■ WHAT IS NEEDED: Copy out each line of the material below with no changes.

──────── SOURCE DATA

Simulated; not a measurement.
{"formula": "Ba2MgIrO6", "space_group": "Fm-3m", "property": "band gap", "method": {"name": "HSE06, without phonons or spin–orbit coupling", "program": "dft", "known_error": "In our one test on a magnet of a 4d or 5d metal HSE06's gap was about 2 eV wider than the measured one, and in 44 magnetic insulators of 3d metals it missed by 0.7 eV on average."}, "notes": ["Whether the gap is direct is judged in the zone of the magnetic cell, which is twice as large as the crystal's primitive cell and folds its bands.", "Spin–orbit coupling, which is left out, may change this gap.", "The remaining notes are on the crystal's structure and ground state.", "The magnetic orders were compared without spin–orbit coupling, which is strong on Ir, and can change which is lowest.", "r²SCAN can choose the wrong magnetic order, or give one to a crystal that really has none."], "caution": "Some of these results are doubtful; see the notes after them.", "values": {"band_gap_eV": 1.64, "gap_type": "indirect", "least_direct_gap_eV": 1.76, "band_gap_with_spin_orbit_eV": null}, "structure": {"cell": {"a": 8.08}, "sites": [["Ba", "8c", 0.25, 0.25, 0.25], ["Mg", "4a", 0, 0, 0], ["Ir", "4b", 0.5, 0.5, 0.5], ["O", "24e", 0.26, 0, 0]], "relaxed_in": "r²SCAN", "starting_structure": "a calculated one from the Alexandria database"}, "ground_state": {"method": "r²SCAN", "program": "dft", "energy_above_hull_meV_per_atom": 0, "band_gap_eV": 0.48, "band_gap_with_spin_orbit_eV": 0.53, "magnetic_order": "antiferromagnetic"}, "notes_on_the_results": {"notes": ["HSE06 can hold up moments and open a false gap in a compound of a 4d or 5d metal that is really a metal, as many ruthenates and molybdates are.", "HSE06 with spin–orbit coupling isn't set up here for magnets. The change that the coupling makes in r²SCAN would leave a gap of 1.69 eV, but what it does to this partly filled shell there needn't hold in HSE06."]}, "run_times": {"this_property": ["HSE06 single point (20 atoms, 32 k-points, spin-polarised): 25 s on 16 vCPUs (AMD EPYC)."]}}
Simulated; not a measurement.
{"formula": "CaPd2Sb", "space_group": "R-3m", "property": "plasma frequency and Fermi velocity", "method": {"name": "r²SCAN", "program": "The DFT code and BoltzTraP2 26.3.1", "known_error": "In our tests on 28 metals, its plasma frequencies missed the measured ones by 13% in the median and were mostly too high, most of all in the magnets Fe and FeSn, at 1.7 and 2.6 times the measured."}, "notes": ["BoltzTraP2 interpolated the bands from 288 irreducible k-points. The sums over the Fermi surface are at 300 K, without spin–orbit coupling. The plasma frequency is Drude's, unscreened. All electrons are taken to have one mean free path λ, which isn't calculated. Correlations that make electrons heavier are left out."], "caution": "The crystal's structure or ground state is in some doubt; see the notes after the results.", "values": {"plasma_frequency_eV": 5.17, "rms_fermi_velocity_1e5_m_per_s": 7.11, "resistivity_times_mean_free_path_1e-16_ohm_m2": 14.3, "lowest_plasma_frequency_eV": 2.73, "highest_plasma_frequency_eV": 6.02, "resistivity_times_mean_free_path_along_best_axis_1e-16_ohm_m2": 11.2, "resistivity_times_mean_free_path_along_worst_axis_1e-16_ohm_m2": 32.4}, "structure": {"cell": {"a": 4.587, "c": 14.263}, "sites": [["Ca", "3a", 0, 0, 0], ["Pd", "6c", 0, 0, 0.2039], ["Sb", "3b", 0, 0, 0.5]], "relaxed_in": "r²SCAN", "starting_structure": "a calculated one from the Alexandria database"}, "ground_state": {"method": "r²SCAN", "program": "dft", "energy_above_hull_meV_per_atom": 63, "magnetic_order": "none"}, "notes_on_the_results": {"notes": ["The plasma frequency is 6.02 eV in the ab plane and 2.73 along c, with a root mean square of 5.17. On their own k-mesh, these sums have 0.44 states per eV and atom at the Fermi level.", "The resistivity times λ is 11.2 × 10⁻¹⁶ Ω m² in the ab plane and 32.4 along c, with a harmonic mean of 14.3.", "The remaining notes are on the crystal's structure and ground state.", "The crystal lies 63 meV per atom above another structure of this formula, one from Alexandria in space group Pnma."]}, "run_times": {"this_property": ["r²SCAN single point with band energies, 3 runs (4 atoms, 675 k-points): from 17 s (bands at 94 k-points) to 25 s (bands at 288 k-points) on 4 vCPUs (Intel Xeon), summing to 64 s.", "BoltzTraP2, band interpolation and Boltzmann transport, 2 runs (4 atoms, 3 bands): 13 s (94 irreducible k-points) and 17 s (288 irreducible k-points) on 4 vCPUs (AMD EPYC).", "Together these used 6.3 vCPU-minutes."]}}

────────────────

■ TASK RESULT:
Simulated; not a measurement.
{"formula": "Ba2MgIrO6", "space_group": "Fm-3m", "property": "band gap", "method": {"name": "HSE06, without phonons or spin–orbit coupling", "program": "dft", "known_error": "In our one test on a magnet of a 4d or 5d metal HSE06's gap was about 2 eV wider than the measured one, and in 44 magnetic insulators of 3d metals it missed by 0.7 eV on average."}, "notes": ["Whether the gap is direct is judged in the zone of the magnetic cell, which is twice as large as the crystal's primitive cell and folds its bands.", "Spin–orbit coupling, which is left out, may change this gap.", "The remaining notes are on the crystal's structure and ground state.", "The magnetic orders were compared without spin–orbit coupling, which is strong on Ir, and can change which is lowest.", "r²SCAN can choose the wrong magnetic order, or give one to a crystal that really has none."], "caution": "Some of these results are doubtful; see the notes after them.", "values": {"band_gap_eV": 1.64, "gap_type": "indirect", "least_direct_gap_eV": 1.76, "band_gap_with_spin_orbit_eV": null}, "structure": {"cell": {"a": 8.08}, "sites": [["Ba", "8c", 0.25, 0.25, 0.25], ["Mg", "4a", 0, 0, 0], ["Ir", "4b", 0.5, 0.5, 0.5], ["O", "24e", 0.26, 0, 0]], "relaxed_in": "r²SCAN", "starting_structure": "a calculated one from the Alexandria database"}, "ground_state": {"method": "r²SCAN", "program": "dft", "energy_above_hull_meV_per_atom": 0, "band_gap_eV": 0.48, "band_gap_with_spin_orbit_eV": 0.53, "magnetic_order": "antiferromagnetic"}, "notes_on_the_results": {"notes": ["HSE06 can hold up moments and open a false gap in a compound of a 4d or 5d metal that is really a metal, as many ruthenates and molybdates are.", "HSE06 with spin–orbit coupling isn't set up here for magnets. The change that the coupling makes in r²SCAN would leave a gap of 1.69 eV, but what it does to this partly filled shell there needn't hold in HSE06."]}, "run_times": {"this_property": ["HSE06 single point (20 atoms, 32 k-points, spin-polarised): 25 s on 16 vCPUs (AMD EPYC)."]}}
Simulated; not a measurement.
{"formula": "CaPd2Sb", "space_group": "R-3m", "property": "plasma frequency and Fermi velocity", "method": {"name": "r²SCAN", "program": "The DFT code and BoltzTraP2 26.3.1", "known_error": "In our tests on 28 metals, its plasma frequencies missed the measured ones by 13% in the median and were mostly too high, most of all in the magnets Fe and FeSn, at 1.7 and 2.6 times the measured."}, "notes": ["BoltzTraP2 interpolated the bands from 288 irreducible k-points. The sums over the Fermi surface are at 300 K, without spin–orbit coupling. The plasma frequency is Drude's, unscreened. All electrons are taken to have one mean free path λ, which isn't calculated. Correlations that make electrons heavier are left out."], "caution": "The crystal's structure or ground state is in some doubt; see the notes after the results.", "values": {"plasma_frequency_eV": 5.17, "rms_fermi_velocity_1e5_m_per_s": 7.11, "resistivity_times_mean_free_path_1e-16_ohm_m2": 14.3, "lowest_plasma_frequency_eV": 2.73, "highest_plasma_frequency_eV": 6.02, "resistivity_times_mean_free_path_along_best_axis_1e-16_ohm_m2": 11.2, "resistivity_times_mean_free_path_along_worst_axis_1e-16_ohm_m2": 32.4}, "structure": {"cell": {"a": 4.587, "c": 14.263}, "sites": [["Ca", "3a", 0, 0, 0], ["Pd", "6c", 0, 0, 0.2039], ["Sb", "3b", 0, 0, 0.5]], "relaxed_in": "r²SCAN", "starting_structure": "a calculated one from the Alexandria database"}, "ground_state": {"method": "r²SCAN", "program": "dft", "energy_above_hull_meV_per_atom": 63, "magnetic_order": "none"}, "notes_on_the_results": {"notes": ["The plasma frequency is 6.02 eV in the ab plane and 2.73 along c, with a root mean square of 5.17. On their own k-mesh, these sums have 0.44 states per eV and atom at the Fermi level.", "The resistivity times λ is 11.2 × 10⁻¹⁶ Ω m² in the ab plane and 32.4 along c, with a harmonic mean of 14.3.", "The remaining notes are on the crystal's structure and ground state.", "The crystal lies 63 meV per atom above another structure of this formula, one from Alexandria in space group Pnma."]}, "run_times": {"this_property": ["r²SCAN single point with band energies, 3 runs (4 atoms, 675 k-points): from 17 s (bands at 94 k-points) to 25 s (bands at 288 k-points) on 4 vCPUs (Intel Xeon), summing to 64 s.", "BoltzTraP2, band interpolation and Boltzmann transport, 2 runs (4 atoms, 3 bands): 13 s (94 irreducible k-points) and 17 s (288 irreducible k-points) on 4 vCPUs (AMD EPYC).", "Together these used 6.3 vCPU-minutes."]}}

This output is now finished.